W.Va. Senators Discuss Changing Congress District

WHEELING – Northern Panhandle residents told West Virginia Senate members Wednesday they like the current boundary lines of the 1st Congressional District, and they want them to stay just as they are.

One idea would combine the Northern and Eastern Panhandles into a new 1st Congressional District. The local residents don’t believe the growing Eastern Panhandle and the struggling Northern Panhandle share enough common concerns to be grouped together.

The West Virginia Legislature is set to reset Congressional district lines this year – as well as those for the State Senate and House of Delegates – based upon 2010 census figures. On Wednesday, the West Virginia State Senate Redistricting Task Force convened for a public informational meeting at the City-County Building in Wheeling. More than 40 local residents attended.

Sen. John Unger, D-Berkeley, chairman of the task force, said no redistricting maps have yet to be crafted for members to consider. Also, the House has yet to choose members for its redistricting task force.

The Senate redistricting group, meanwhile, is taking the time to host 12 meetings at sites throughout the state through June, he said. The intent is to gather thoughts and ideas from the public on redistricting, and keep the redistricting process “transparent,” according to Unger.

The public may follow the Senate’s redistricting efforts online at www.legis.state.wv.us/joint/redistricting/senatetaskforce.cfm, where Unger said proposed redistricting maps will be placed in the future.

The legislative task forces are charged with redrawing district lines to reflect changing population areas in the state, and also to make the districts as “compact” as possible.

West Virginia will continue to have three Congressional districts, and each must accommodate about 616,000, with a variance of no more than 5 percent above or below the figure.

The 1st Congressional District – which includes the growing Monongalia County area – had a 2.2 percent population growth during the last decade.

The 2nd District encompasses a rapidly developing Eastern Panhandle and extends downward across West Virginia to the Charleston area.

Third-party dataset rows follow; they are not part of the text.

K2Ga2S2TeSe [Pm]
functional: GGA-PBEsol
avg. NN distance at the K site (4 neighbors): 3.124 angstrom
DFT results

Within DFT (r2SCAN), MgPt7 (Fm-3m) is found to have a shear modulus of 73 GPa and a Young's modulus of 199 GPa.

Within r2SCAN+rVV10, Sn16In31PdSe16 (P2) is found to have a shear modulus of 17 GPa and a Young's modulus of 44 GPa.

Within DFT (r2SCAN), Bi4CsSe7 (C2/m) is found to have a shear modulus of 13 GPa and a Young's modulus of 31 GPa.

V3OsIn12O28 (Imm2) was studied in DFT (r2SCAN), where its shear modulus equals 68 GPa and its Young's modulus equals 180 GPa.

Within r2SCAN+rVV10, Ta3ScO9 (P2_1/m) is found to have a shear modulus of 76 GPa and a Young's modulus of 196 GPa.

FeRh3Al4 (P4/mmm) was studied in DFT (r2SCAN), where its shear modulus equals 111 GPa and its Young's modulus equals 279 GPa.

Within r2SCAN+rVV10, BiLaSe (P4/nmm) is found to have a shear modulus of 41 GPa and a Young's modulus of 101 GPa.

michenerite (PdBiTe) was studied in r2SCAN+rVV10, where its shear modulus equals 32 GPa and its Young's modulus equals 86 GPa.

Within DFT (r2SCAN), NbScSi (Pnma) is found to have a shear modulus of 61 GPa and a Young's modulus of 157 GPa.

Pt8Si2P (C2/m) was studied in DFT (r2SCAN), where its shear modulus equals 41 GPa and its Young's modulus equals 116 GPa.

PbZr4C2 (Cmcm) was studied in r2SCAN+rVV10, where its shear modulus equals 90 GPa and its Young's modulus equals 226 GPa.

Within r2SCAN+rVV10, Sn2Zn2Sb3N (C2) is found to have a shear modulus of 29 GPa and a Young's modulus of 75 GPa.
Simulation summary

DFT (r2SCAN) run on triclinic CuAgGeS₃ (No. 1) finished: volume = 20 Å³ per atom
hybrid DFT (HSE06) run on monoclinic WMo₃S₂Te₆ (No. 8), neutral Mo-site vacancy (V_Mo) (site 3 of 3), 24-atom supercell, referenced to the pure elements (remark: doubtful: it includes the strain energy of another functional's geometry) finished: formation energy = 3.6 eV
rMS-RPBEl run on monoclinic HfSSe (No. 15), isolated sheet, 2 layers thick finished: electron affinity = 4.9 eV
DFT (r2SCAN) run on (101̄0)-oriented trigonal IrCo₄Pt surface (No. 164), 6.8-Å-thick slab finished: surface energy = 2.3 J/m²
MACE-MPA-0 (machine-learned potential) run on tetragonal YOs₂Si₂ (No. 139), neutral Si-site vacancy (V_Si), 25-atom supercell, referenced to the pure elements finished: formation energy = 3.9 eV
hybrid DFT (HSE06) run on Nb2CuAl3 (R-3m), Pb substituting for Al, 1 in 12 (remark: doubtful: it includes the strain energy of another functional's geometry) finished: substitution energy = 2.6 eV
DFT (LDA) run on Sc3Co2Zn3 (P-62m), neutral Zn-on-Sc antisite, 24-atom cell, from the pure elements (remark: doubtful: it includes the strain energy of another functional's geometry) finished: formation energy = 1.5 eV
optB86b-vdW run on TiTe5 (Cmcm), sheet, 1 layer (remark: doubtful) finished: work function = 4.5 eV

DFT results

Q: What does DFT-PBE give for a freestanding sheet of SnHfSe2Te2 (-3% biaxial strain in its plane)?
A: The electronic DOS in a window of about ±0.2 eV centered on the Fermi energy is 0.251 states/eV per atom and the mean normal membrane stress (tension positive) is -2.163 N/m.

Q: What does DFT-PBEsol give for trigonal Li2CuN (lithium copper nitride) in #156 (+4.5% uniaxial strain along [11-20])?
A: The electronic DOS in a window of about ±0.2 eV centered on the Fermi energy is 0.095 states/eV per atom, the strain energy per atom is 5.502 meV/atom and the σ_uniaxial (tensile > 0) is 3.926 GPa.

Q: What does DFT-PBE give for hexagonal germanium telluride in #194?
A: The electronic DOS in a window of about ±0.2 eV centered on the Fermi energy is 0.141 states/eV per atom and the total energy with respect to the NaCl-type structure is 53.18 meV/atom.

Task: estimate the DFT-r2SCAN result for rhombohedral SiGe2C in #160.
Answer: electronic DOS in a window of about ±0.2 eV centered on the Fermi energy 0.252 states/eV per atom and ⟨vF⟩ 8.764 10⁵ m/s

The district grew by 7.6 percent, while West Virginia’s 3rd District in the southern part of the state lost 2.4 percent of its population.

At the task force’s first meeting in the Eastern Panhandle, residents suggested they be combined into a district with the Eastern Panhandle, and that they “no longer wanted to be combined with Charleston.”

“I love the Eastern Panhandle, but we in the Northern Panhandle have nothing in common with them,” said Rob Barker of Wheeling. “We’re industrial. They’re not. The 1st District is already the right size. The 3rd District is too big, and the 2nd District is too small. That’s where the changes need to come.”

Many residents at the meeting said taking Mason County from the 3rd District and moving it to the 2nd District would be a simpler answer. But Unger responded that “compactness” was the issue was the issue in the Eastern Panhandle, where the district lines had been drawn under political duress a decade ago and weren’t proper. He noted it takes five to six hours to drive it from end to end.

Sen. Mike Hall, R-Putnam, represents Mason County, and said he doubted residents there would want to be moved out of the 2nd District, where they are presently represented by Rep. Shelley Moore Capito. He said she has been instrumental in helping the district with road and bridges issues there.

Unger said the task force plans to wind up its meetings, and by mid-July have its ideas formulated.